- **Document extract**
"""

Sophomore Rob MacNeill looks at public housing in the United States and sees an exercise in failure. For more than 70 years, efforts to provide safe, affordable homes for the disadvantaged have produced dreary rows of barrack-like structures and unimaginative high rises. MacNeill believes that the poor deserve better.

“Public housing is not working in this country,” says the architecture major. “It’s hardly ever worked. So why don’t we focus on something different, maybe rethink the entire process?”

He finds hope in a back-to-basics approach that focuses on architecture’s most fundamental concept – the primitive hut. It is the mythological basis of all architecture, representing the first time a human shunned caves and other natural shelters in favor of building a dwelling. “I wanted to take [the concept of] the primitive hut and make it tangible,” he says, “so we could look at it instead of just thinking about it.”

For MacNeill, the hut’s nearest modern equivalent is the tent city. Created as a way to protest the lack of affordable housing, he says, tent cities also solve the problem of homelessness on a small scale by creating shelter for the downtrodden. Most are temporary encampments on empty lots. They often are located next to major thoroughfares and feature eye-catching signs.

A College Alumni Society Undergraduate Research Grant and funding from the Benjamin Franklin Scholars program allowed MacNeill to study tent cities last summer in Jersey City and Brooklyn. He traveled with the Kensington Welfare Rights Union, a protest group that set up “Bushvilles” in the weeks before the Republican National Convention to show disapproval of the administration’s policies.

“The purpose of tent cities is to visualize the plight of the poor, who have to live in a primitive way because they don’t have housing,” MacNeill says. “The structures are built by scavenging materials from the neighborhood, including the mattresses and couches, the tarps if we could find them and the wood. So it’s really like living off the city and its trash – using it to create a new structure.”

For weeks, he and other protesters lived as squatters, occupying private land near the main arteries into Manhattan, before being chased by police. Property owners would routinely send bulldozers to clear the makeshift dwellings. Then the camp would set up elsewhere and the authorities would arrive again. Through it all, the protesters spread the word about homelessness to drivers and nearby residents.

Although a longtime homeless advocate, MacNeill approached the project with the eyes of an architect-in-training. “The whole idea of finding tent cities as primitive huts in our modern cities has never been done before,” he says. “I wanted to be able to construct a measured drawing of each dwelling and quantify its relationship to the environment around it, so people can understand and learn from them.”

"""

- **What to produce**
According to the article on Rob MacNeill's study of tent cities, with which protest group did he travel?

- **Data**
"""

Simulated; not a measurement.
{"formula": "Ca3Ag8", "space_group": "Im-3m", "property": "dilute substitutional solute", "of": {"solute": "Mo"}, "method": {"name": "r²SCAN supercell, relaxed in a fixed cell and corrected for its strain", "program": "dft", "known_error": "In pure non-magnetic metals, plain r²SCAN missed 22 measured heats of solution by 0.13 eV on average and up to 0.5, 32 changes of volume by 0.6 Å³ and up to 3.8, with transition metals' the worst, and 18 bindings with a vacancy by 0.07 eV and up to 0.2, and all three heats at saturation were 0.3 to 0.7 eV too high; no compound was checked."}, "notes": ["One atom of Mo took the place of one of Ag or Ca in a supercell of 66 atoms that repeats every 9.9 Å, and the atoms were relaxed in the fixed cell. Each of three unlike sites was calculated.", "An element's sites are numbered in the order in which the structure lists them."], "structure": {"cell": {"a": 9.919}, "sites": [["Ca", "12e", 0.2825, 0, 0], ["Ag", "8c", 0.25, 0.25, 0.25], ["Ag", "24h", 0, 0.3393, 0.3393]], "relaxed_in": "r²SCAN", "starting_structure": "a calculated one from the Materials Project"}, "values": {"replaces": "Ag", "site": ["Ag", "24h", 0, 0.3393, 0.3393], "heat_of_solution_from_its_element_eV": 2.28, "chemical_potential_of_the_replaced_atom_for_that_heat_from_its_element_eV": -0.1, "heat_of_solution_at_saturation_eV": 2.28, "change_of_volume_Å3_per_solute_atom": -2.2, "solute_moment_μB": 2.2}, "ground_state": {"method": "r²SCAN", "program": "dft", "energy_above_hull_meV_per_atom": 38, "magnetic_order": "none"}, "notes_on_the_results": {"notes": ["Its heat of solution on Ag2 is 2.28 eV, counted from bcc Mo (space group Im-3m). By these energies the host lies above a mixture of other phases, and so can't grow in equilibrium. The conditions that those would set stand in for its growth, with a chemical potential, counted from the element at 0 K, of −0.10 eV for Ag. The heat would be 2.76 eV on Ag1 and 3.05 eV on Ca. None of the compounds of Mo that were calculated would form first in that growth, so the heat at saturation is the same. The higher the heat at saturation, the less dissolves. The host lies 38 meV per atom above its competing phases of other formulas, and is taken as level with them for the chemical potentials, which is a convention: setting them by the host and some of those phases could move a heat by many times that much.", "With the Mo on Ag2, relaxing moves the nearest atoms: 8 Ag by 0.02 Å inwards on average; 2 Ca by 0.05 Å outwards. The Mo stays on the site, and as nearest neighbours has 8 Ag at 2.77 to 3.09 Å and 2 Ca at 3.16 Å. By the cell's stress and the host's bulk modulus, each atom of Mo would shrink the crystal by 2.2 Å³, or 10% of a mean atom's volume. The Mo has a moment of 2.21 μB. A real solute's may fluctuate or be screened, which this calculation can't show, and its size and heat depend on it. The cell has a net moment of 2.64 μB, along the solute's.", "On Ag1 the Mo would change the volume by +2.5 Å³, has a moment of 2.52 μB, and has 6 Ag at 2.79 Å. On Ca it would change the volume by −14.5 Å³, has a moment of 3.48 μB, and has 12 Ag at 3.11 to 3.48 Å and 4 Ca at 3.68 Å.", "No site between the atoms was calculated. Each cell was relaxed again after the Mo had been pushed 0.3 Å off its place, so that no symmetry could hold it. That gained no more than 0.02 eV. A lower form may still have been missed. Zero-point motion and the entropy of vibrations are left out."]}, "run_times": {"this_property": ["Choice of a supercell: 2 s on 16 vCPUs (AMD EPYC).", "r²SCAN single point (22 atoms, 300 k-points): 1.8 min on 4 vCPUs (Intel Xeon Platinum 8488C).", "r²SCAN single point, 8 runs: from 31 s (22 atoms, 300 k-points) to 7.2 min (66 atoms, 100 k-points, spin-polarised) on 16 vCPUs, summing to 24 min.", "r²SCAN relaxation in a fixed cell, 12 runs (66 atoms, 16 k-points): from 42 s (4 steps) to 6.3 min (spin-polarised, 5 steps) on 16 vCPUs, summing to 28 min.", "Together these used 14 vCPU-hours.", "Its runs, timed or not, include those on the perfect crystal, but not any shared ones behind its elements' energies and its competing phases."]}}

"""

- **Response area**
The Kensington Welfare Rights Union.